**Task directions:** Scan the records below for the line containing "With hybrid DFT" and the line containing "Calculations on Be". Copy both, plus every line between, exactly.

**Data records:**
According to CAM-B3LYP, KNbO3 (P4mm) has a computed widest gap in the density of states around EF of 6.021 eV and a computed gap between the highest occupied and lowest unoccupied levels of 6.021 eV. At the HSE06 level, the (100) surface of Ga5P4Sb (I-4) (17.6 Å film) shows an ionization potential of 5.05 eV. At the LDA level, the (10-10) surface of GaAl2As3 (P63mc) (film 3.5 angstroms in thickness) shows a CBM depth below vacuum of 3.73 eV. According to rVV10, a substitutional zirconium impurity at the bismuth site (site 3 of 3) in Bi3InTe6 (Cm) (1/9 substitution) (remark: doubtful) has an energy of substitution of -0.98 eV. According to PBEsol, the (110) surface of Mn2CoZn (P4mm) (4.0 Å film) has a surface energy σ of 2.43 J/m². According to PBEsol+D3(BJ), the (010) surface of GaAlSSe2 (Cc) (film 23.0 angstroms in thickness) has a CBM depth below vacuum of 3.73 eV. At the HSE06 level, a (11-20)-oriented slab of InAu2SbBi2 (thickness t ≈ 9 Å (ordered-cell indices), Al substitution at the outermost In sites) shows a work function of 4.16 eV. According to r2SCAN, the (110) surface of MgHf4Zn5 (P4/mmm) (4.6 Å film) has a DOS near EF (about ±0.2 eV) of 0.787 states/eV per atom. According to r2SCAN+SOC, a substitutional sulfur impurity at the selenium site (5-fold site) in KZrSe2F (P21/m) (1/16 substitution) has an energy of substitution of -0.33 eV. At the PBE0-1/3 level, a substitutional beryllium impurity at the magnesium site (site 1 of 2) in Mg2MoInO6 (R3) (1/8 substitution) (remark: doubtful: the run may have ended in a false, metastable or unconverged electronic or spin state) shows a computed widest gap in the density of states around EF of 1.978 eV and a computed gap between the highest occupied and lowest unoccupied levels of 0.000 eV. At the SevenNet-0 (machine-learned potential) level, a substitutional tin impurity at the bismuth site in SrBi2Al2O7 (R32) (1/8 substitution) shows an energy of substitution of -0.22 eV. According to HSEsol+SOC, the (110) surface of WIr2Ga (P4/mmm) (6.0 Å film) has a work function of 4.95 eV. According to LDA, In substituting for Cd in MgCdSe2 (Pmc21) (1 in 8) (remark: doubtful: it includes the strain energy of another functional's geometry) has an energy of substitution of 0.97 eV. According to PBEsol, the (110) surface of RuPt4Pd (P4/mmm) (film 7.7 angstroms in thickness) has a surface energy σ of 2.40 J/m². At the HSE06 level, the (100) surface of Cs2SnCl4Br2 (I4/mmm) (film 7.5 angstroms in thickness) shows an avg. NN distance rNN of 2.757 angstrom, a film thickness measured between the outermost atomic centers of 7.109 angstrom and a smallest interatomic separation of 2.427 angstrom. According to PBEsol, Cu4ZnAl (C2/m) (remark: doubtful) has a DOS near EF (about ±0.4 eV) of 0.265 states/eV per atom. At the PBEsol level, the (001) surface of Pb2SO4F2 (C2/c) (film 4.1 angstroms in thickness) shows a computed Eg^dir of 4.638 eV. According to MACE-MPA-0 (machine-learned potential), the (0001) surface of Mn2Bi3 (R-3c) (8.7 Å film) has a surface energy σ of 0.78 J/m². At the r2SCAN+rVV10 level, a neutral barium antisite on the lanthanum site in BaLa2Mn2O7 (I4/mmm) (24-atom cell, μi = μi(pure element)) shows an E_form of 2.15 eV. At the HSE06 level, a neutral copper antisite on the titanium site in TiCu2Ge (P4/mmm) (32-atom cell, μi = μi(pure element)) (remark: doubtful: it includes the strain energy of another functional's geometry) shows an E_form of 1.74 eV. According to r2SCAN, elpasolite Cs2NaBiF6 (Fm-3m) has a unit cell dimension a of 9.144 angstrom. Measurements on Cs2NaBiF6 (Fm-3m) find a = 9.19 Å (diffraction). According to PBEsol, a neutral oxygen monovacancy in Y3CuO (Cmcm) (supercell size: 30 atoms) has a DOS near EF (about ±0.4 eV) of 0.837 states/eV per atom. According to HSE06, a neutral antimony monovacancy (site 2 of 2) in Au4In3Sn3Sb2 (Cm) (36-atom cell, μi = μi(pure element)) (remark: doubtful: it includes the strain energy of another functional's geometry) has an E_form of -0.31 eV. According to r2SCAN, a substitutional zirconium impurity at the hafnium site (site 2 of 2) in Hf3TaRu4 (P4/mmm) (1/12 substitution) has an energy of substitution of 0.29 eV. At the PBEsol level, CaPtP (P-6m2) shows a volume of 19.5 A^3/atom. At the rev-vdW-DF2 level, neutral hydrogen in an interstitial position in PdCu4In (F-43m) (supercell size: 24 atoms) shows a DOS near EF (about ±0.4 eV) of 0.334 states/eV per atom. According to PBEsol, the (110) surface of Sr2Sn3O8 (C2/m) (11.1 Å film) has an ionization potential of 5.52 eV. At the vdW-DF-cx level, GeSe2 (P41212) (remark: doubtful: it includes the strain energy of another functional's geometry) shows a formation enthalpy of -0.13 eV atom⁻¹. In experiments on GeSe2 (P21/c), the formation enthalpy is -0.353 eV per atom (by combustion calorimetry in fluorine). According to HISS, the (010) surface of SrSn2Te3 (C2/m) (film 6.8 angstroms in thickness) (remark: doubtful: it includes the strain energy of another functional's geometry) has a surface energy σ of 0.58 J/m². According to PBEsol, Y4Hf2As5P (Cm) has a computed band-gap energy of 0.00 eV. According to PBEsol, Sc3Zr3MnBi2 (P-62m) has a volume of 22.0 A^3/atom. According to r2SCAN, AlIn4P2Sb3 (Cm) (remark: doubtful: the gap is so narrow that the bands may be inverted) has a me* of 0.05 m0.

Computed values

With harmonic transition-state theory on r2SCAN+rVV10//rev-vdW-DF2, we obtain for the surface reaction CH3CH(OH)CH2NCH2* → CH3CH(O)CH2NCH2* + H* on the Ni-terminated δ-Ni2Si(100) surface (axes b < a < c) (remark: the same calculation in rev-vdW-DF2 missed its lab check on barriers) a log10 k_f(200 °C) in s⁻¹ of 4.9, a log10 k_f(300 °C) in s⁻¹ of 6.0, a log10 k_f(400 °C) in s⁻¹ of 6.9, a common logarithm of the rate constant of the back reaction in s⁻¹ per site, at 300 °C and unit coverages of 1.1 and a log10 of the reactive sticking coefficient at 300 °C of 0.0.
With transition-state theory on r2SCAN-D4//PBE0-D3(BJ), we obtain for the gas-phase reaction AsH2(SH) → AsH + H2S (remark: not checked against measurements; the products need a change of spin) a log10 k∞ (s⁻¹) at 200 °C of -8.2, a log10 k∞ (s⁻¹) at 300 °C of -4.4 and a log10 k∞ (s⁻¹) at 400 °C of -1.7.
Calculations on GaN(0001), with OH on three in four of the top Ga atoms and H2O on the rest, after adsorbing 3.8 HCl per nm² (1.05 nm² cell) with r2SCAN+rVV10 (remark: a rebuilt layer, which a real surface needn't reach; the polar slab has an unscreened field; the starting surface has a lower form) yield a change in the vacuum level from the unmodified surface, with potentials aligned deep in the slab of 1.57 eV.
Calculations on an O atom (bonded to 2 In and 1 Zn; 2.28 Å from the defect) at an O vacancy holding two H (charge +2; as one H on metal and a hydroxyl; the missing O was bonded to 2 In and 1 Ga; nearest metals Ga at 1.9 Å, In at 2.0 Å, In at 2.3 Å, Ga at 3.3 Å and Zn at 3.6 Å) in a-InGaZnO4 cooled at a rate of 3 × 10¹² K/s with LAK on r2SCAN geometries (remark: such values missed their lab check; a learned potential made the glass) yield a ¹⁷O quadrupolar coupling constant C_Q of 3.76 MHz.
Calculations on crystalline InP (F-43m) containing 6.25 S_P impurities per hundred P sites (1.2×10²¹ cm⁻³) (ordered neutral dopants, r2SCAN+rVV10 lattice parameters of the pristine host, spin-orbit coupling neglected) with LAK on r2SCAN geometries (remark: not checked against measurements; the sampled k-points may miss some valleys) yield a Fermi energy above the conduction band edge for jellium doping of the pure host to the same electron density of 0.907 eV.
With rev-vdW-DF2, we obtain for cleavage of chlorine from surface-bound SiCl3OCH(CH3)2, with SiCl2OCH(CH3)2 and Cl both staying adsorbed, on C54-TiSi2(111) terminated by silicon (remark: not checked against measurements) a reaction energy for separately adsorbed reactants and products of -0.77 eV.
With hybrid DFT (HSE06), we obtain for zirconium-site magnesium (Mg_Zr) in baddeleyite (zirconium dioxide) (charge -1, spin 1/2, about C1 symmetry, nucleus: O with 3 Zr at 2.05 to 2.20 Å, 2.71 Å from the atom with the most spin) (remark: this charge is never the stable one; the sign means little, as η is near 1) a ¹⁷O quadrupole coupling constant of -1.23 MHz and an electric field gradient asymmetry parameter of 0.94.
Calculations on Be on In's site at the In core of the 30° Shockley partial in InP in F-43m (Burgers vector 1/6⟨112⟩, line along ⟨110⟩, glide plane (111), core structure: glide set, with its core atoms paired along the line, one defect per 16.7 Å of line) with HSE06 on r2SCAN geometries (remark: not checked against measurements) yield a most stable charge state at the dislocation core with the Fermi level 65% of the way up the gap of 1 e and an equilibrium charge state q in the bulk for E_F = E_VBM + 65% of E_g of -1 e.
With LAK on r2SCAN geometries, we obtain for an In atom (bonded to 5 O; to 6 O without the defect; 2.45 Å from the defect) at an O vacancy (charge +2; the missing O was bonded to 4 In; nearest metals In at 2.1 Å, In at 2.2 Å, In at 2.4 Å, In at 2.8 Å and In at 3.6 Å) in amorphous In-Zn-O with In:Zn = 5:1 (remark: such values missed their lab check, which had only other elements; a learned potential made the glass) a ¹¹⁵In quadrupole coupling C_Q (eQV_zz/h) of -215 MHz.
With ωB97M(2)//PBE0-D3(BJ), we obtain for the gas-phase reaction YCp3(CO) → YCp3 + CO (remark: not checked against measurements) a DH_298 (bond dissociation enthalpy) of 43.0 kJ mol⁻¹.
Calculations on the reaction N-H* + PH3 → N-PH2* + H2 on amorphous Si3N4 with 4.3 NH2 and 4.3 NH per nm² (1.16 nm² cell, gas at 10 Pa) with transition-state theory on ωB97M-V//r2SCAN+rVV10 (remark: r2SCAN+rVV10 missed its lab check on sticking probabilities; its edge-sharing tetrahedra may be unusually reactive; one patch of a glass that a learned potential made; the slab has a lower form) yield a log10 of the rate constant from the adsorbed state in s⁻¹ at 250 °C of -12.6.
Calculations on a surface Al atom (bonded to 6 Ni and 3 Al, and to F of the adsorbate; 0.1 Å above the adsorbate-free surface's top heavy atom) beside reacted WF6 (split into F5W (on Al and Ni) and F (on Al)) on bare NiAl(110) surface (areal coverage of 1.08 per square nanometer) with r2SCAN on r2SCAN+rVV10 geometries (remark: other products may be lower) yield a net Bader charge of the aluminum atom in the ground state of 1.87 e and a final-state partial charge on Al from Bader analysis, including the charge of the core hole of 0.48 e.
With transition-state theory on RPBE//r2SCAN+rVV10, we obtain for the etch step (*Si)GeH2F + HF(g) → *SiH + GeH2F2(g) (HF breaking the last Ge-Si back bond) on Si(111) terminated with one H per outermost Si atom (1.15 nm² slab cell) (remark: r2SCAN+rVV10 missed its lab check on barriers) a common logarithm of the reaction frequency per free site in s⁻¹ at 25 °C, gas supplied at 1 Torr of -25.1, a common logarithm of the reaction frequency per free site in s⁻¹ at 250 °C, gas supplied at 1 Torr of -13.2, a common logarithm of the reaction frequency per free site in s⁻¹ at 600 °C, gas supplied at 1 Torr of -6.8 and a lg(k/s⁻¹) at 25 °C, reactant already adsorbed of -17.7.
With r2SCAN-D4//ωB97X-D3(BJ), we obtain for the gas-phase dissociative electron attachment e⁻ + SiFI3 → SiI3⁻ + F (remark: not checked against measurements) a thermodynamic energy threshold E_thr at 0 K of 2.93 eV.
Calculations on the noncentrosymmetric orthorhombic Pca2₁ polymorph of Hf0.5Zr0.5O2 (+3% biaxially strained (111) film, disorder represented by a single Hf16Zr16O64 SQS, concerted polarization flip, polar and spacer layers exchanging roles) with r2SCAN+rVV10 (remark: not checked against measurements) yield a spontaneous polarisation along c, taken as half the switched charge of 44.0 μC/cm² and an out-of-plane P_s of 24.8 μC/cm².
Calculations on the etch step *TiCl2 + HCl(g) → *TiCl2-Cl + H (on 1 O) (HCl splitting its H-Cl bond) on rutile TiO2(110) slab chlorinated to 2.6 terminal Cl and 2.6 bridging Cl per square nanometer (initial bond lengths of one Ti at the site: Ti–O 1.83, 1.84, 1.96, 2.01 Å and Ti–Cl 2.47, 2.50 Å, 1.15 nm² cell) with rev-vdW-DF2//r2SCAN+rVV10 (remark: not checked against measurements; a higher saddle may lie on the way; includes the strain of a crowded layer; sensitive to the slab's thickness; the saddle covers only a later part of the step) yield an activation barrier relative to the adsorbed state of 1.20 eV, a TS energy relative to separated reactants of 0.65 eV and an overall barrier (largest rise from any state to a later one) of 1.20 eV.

**Written answer:**
With hybrid DFT (HSE06), we obtain for zirconium-site magnesium (Mg_Zr) in baddeleyite (zirconium dioxide) (charge -1, spin 1/2, about C1 symmetry, nucleus: O with 3 Zr at 2.05 to 2.20 Å, 2.71 Å from the atom with the most spin) (remark: this charge is never the stable one; the sign means little, as η is near 1) a ¹⁷O quadrupole coupling constant of -1.23 MHz and an electric field gradient asymmetry parameter of 0.94.
Calculations on Be on In's site at the In core of the 30° Shockley partial in InP in F-43m (Burgers vector 1/6⟨112⟩, line along ⟨110⟩, glide plane (111), core structure: glide set, with its core atoms paired along the line, one defect per 16.7 Å of line) with HSE06 on r2SCAN geometries (remark: not checked against measurements) yield a most stable charge state at the dislocation core with the Fermi level 65% of the way up the gap of 1 e and an equilibrium charge state q in the bulk for E_F = E_VBM + 65% of E_g of -1 e.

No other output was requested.